*What is required*:
Look for the word "neighbors" in the entries and copy every line where it shows up.

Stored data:
+++

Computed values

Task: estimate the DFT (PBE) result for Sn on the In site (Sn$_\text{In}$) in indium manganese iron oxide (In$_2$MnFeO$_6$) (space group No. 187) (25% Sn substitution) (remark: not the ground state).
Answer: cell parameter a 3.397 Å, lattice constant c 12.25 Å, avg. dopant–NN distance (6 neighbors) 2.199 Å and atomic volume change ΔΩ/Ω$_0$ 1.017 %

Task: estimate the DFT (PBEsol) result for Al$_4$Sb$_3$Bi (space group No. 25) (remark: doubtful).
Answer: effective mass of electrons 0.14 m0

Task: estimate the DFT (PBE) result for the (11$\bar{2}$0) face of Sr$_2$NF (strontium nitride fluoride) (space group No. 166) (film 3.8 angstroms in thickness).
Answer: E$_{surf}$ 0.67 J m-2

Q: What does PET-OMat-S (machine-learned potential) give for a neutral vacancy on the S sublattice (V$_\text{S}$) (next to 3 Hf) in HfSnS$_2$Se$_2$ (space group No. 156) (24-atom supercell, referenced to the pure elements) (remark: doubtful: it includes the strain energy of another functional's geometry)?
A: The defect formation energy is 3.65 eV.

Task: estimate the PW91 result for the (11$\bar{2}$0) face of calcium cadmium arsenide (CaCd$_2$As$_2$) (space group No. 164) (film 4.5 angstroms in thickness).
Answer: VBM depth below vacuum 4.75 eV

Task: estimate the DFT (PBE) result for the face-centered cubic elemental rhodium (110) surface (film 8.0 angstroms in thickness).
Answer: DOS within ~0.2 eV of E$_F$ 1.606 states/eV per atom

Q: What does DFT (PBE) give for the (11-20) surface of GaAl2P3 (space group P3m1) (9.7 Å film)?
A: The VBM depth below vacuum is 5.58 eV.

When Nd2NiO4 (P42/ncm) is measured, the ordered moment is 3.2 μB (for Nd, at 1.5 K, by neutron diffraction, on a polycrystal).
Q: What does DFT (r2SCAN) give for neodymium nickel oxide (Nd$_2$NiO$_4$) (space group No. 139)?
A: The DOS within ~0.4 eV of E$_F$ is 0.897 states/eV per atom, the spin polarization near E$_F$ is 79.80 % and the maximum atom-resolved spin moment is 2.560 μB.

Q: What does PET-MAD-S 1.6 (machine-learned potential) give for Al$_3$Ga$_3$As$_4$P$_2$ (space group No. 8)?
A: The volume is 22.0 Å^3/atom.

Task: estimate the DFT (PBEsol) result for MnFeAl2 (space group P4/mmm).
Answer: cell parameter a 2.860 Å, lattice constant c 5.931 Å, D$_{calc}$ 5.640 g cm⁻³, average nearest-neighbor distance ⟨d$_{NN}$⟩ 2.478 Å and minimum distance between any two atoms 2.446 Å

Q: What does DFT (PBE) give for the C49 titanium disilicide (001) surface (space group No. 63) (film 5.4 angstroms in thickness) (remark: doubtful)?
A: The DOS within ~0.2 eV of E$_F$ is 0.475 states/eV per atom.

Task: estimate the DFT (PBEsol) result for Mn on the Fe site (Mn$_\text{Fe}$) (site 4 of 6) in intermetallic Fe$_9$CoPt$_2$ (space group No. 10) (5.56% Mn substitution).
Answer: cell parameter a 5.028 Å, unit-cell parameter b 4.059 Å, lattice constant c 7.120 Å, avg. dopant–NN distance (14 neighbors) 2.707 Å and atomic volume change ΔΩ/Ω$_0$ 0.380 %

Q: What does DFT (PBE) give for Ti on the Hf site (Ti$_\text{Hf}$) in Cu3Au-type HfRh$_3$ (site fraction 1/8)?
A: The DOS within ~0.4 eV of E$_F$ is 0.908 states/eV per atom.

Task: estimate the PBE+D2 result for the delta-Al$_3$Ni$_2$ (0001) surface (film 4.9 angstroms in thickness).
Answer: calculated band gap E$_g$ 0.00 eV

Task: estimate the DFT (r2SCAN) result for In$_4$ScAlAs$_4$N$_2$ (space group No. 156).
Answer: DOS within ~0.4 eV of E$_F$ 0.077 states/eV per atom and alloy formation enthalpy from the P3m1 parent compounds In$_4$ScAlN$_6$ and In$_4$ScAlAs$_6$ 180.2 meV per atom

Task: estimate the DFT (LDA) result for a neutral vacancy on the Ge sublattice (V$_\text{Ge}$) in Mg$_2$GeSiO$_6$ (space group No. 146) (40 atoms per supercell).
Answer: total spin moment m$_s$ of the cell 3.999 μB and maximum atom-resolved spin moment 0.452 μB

+++

*Solution to this problem*:
Answer: cell parameter a 3.397 Å, lattice constant c 12.25 Å, avg. dopant–NN distance (6 neighbors) 2.199 Å and atomic volume change ΔΩ/Ω$_0$ 1.017 %
Answer: cell parameter a 5.028 Å, unit-cell parameter b 4.059 Å, lattice constant c 7.120 Å, avg. dopant–NN distance (14 neighbors) 2.707 Å and atomic volume change ΔΩ/Ω$_0$ 0.380 %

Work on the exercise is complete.